* WHAT YOU NEED TO DO
Everything in the listing below from the line containing "Q: What does r2SCAN give for Ba2LaRuO6" through the line containing "Task: estimate the TASK" must be repeated exactly; the remaining lines are not wanted.

▬▬▬

Q: What does rev-vdW-DF2 give for ordered Ga₀.₅Al₀.₅Sb (P6₃mc)?
A: The heat of formation is 0.05 eV per atom.

Q: What does r2SCAN+D4 give for C₂H₄S₂ (Pna2₁)?
A: The calculated band gap is 2.21 eV.

Q: What does r2SCAN+D4 give for UNa₂O₄ (Pbam) (sheared by +4.5% between the [010] and [100] axes)?
A: The hole effective mass (harmonic mean over directions) is 3.345 m_e.

Q: What does PET-OMat-S (machine-learned potential) give for Al₅Rh₂Ni₂Si₃ (Fmm2)?
A: The lowest optical phonon frequency at Γ (imaginary shown as negative) is 102.0 cm-1.

Q: What does PBEsol give for Ir₂PuSi₂ (P4/nmm) (uniaxial strain ∥ [110]: +1.5%) (remark: not the ground state)?
A: The strain averaged over the two transverse directions is -0.489 %.

Q: What does HSE06+D3(BJ) give for C₃H₅N₅ (P2₁/c) (P = 2 GPa)?
A: The average volume per atom is 8.0 Å3/atom.
When C3H5N5 (P21/c) at ambient pressure is measured, the volume is 9.01 Å³/atom (298 K, diffraction).

Task: estimate the r2SCAN result for AlPd₃ (P6₃/mmc).
Answer: lattice constant a 5.541 Å, lattice parameter c 4.376 Å, density ρ 9.884 g/cm^3 and nearest-neighbor distance averaged over all atoms 2.696 Å

Task: estimate the HSE06 result for Pd₂HfCd (Fm3̄m).
Answer: lowest optical phonon frequency at Γ (imaginary shown as negative) 103.9 cm-1

Task: estimate the PET-OMat-S (machine-learned potential) result for BaCaPb (P4/nmm).
Answer: isotropic shear modulus μ (Hill approximation) 13.79 GPa, aggregate Young's modulus Y (VRH) 34.68 GPa, c11 44.98 GPa, c12 8.89 GPa, c13 16.27 GPa and c33 42.16 GPa

Q: What does r2SCAN give for Rb2HgF6 (Fm-3m)?
A: The reflectivity R(λ = 589 nm) is 16.50 %, the index of refraction at 589 nm is 1.516, the index of refraction at 193 nm is 1.463 and the extinction coefficient k at 193 nm is 0.006.

Q: What does PBEsol give for Cu₂USi₂ (I4/mmm)?
A: The average volume per atom is 15.1 Å3/atom.
Experimentally, Cu2USi2 (I4/mmm) has a volume of 15.75 Å³/atom (diffraction).

Q: What does SevenNet-l3i5 (machine-learned potential) give for InAuSe₂ (R3̄m)?
A: The lowest optical phonon frequency at Γ (imaginary shown as negative) is -48.98 cm-1.

Task: estimate the PET-OMAD-S (machine-learned potential) result for Sr2VPtO6 (Fm-3m).
Answer: isotropic shear modulus μ (Hill approximation) 59.69 GPa, aggregate Young's modulus Y (VRH) 160.4 GPa, c11 235.2 GPa, c12 138.7 GPa, c44 68.81 GPa and polycrystalline Poisson's ratio ν (Hill average) 0.344

Task: estimate the HSE06 result for ZrCuAl (Imma).
Answer: electronic DOS in a window of about ±0.2 eV centered on the Fermi energy 0.402 states/eV per atom, spin polarisation near the Fermi level -2.41 % and largest single-site spin moment (m_max) 0.787 μB

Q: What does PBEsol give for CsCl-type BiLa?
A: The heat of formation is -0.86 eV per atom.
As measured, BiLa (NaCl type, Fm-3m) has a formation enthalpy of -53 kcal/mol.

Task: estimate the PBEsol+DMFT result for NiSeO₃ (Pnma) ((001) in-plane biaxial strain of -3%) (remark: not the ground state).
Answer: calculated band gap 4.72 eV

Q: What does r2SCAN give for Ba2LaRuO6 (R-3) (+2% uniaxial strain along [0001])?
A: The magnetic moment is 0.30 μ_B/atom.

Q: What does r2SCAN give for Ca₂Sr₂Sb₂S (I4/mmm)?
A: The average volume per atom is 33.1 Å3/atom.

Q: What does v2-sregTM give for Ti₄Sr₄O₁₁ (Amm2)?
A: The electronic DOS in a window of about ±0.4 eV centered on the Fermi energy is 0.285 states/eV per atom, the spin polarisation near the Fermi level is 11.69 % and the largest single-site spin moment (m_max) is 0.262 μB.

Task: estimate the TASK result for PbTi₇ (I4/mmm).
Answer: electronic DOS in a window of about ±0.2 eV centered on the Fermi energy 1.006 states/eV per atom

Q: What does MACE-MPA-0 (machine-learned potential) give for CuMn₄Hf₅ (P4/mmm) (uniaxial strain ∥ [110]: -2.4%)?
A: The average volume per atom is 16.0 Å3/atom.

Task: estimate the N12 result for InAlBi2 (Amm2) (remark: doubtful: it includes the strain energy of another functional's geometry).
Answer: heat of formation 0.20 eV per atom

Task: estimate the PET-OMat-S (machine-learned potential) result for Pd₂Ni₂GeTa (P4mm).
Answer: lowest optical phonon frequency at Γ (imaginary shown as negative) 75.39 cm-1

▬▬▬

* SOLUTION FOR THIS PROBLEM
Q: What does r2SCAN give for Ba2LaRuO6 (R-3) (+2% uniaxial strain along [0001])?
A: The magnetic moment is 0.30 μ_B/atom.

Q: What does r2SCAN give for Ca₂Sr₂Sb₂S (I4/mmm)?
A: The average volume per atom is 33.1 Å3/atom.

Q: What does v2-sregTM give for Ti₄Sr₄O₁₁ (Amm2)?
A: The electronic DOS in a window of about ±0.4 eV centered on the Fermi energy is 0.285 states/eV per atom, the spin polarisation near the Fermi level is 11.69 % and the largest single-site spin moment (m_max) is 0.262 μB.

Task: estimate the TASK result for PbTi₇ (I4/mmm).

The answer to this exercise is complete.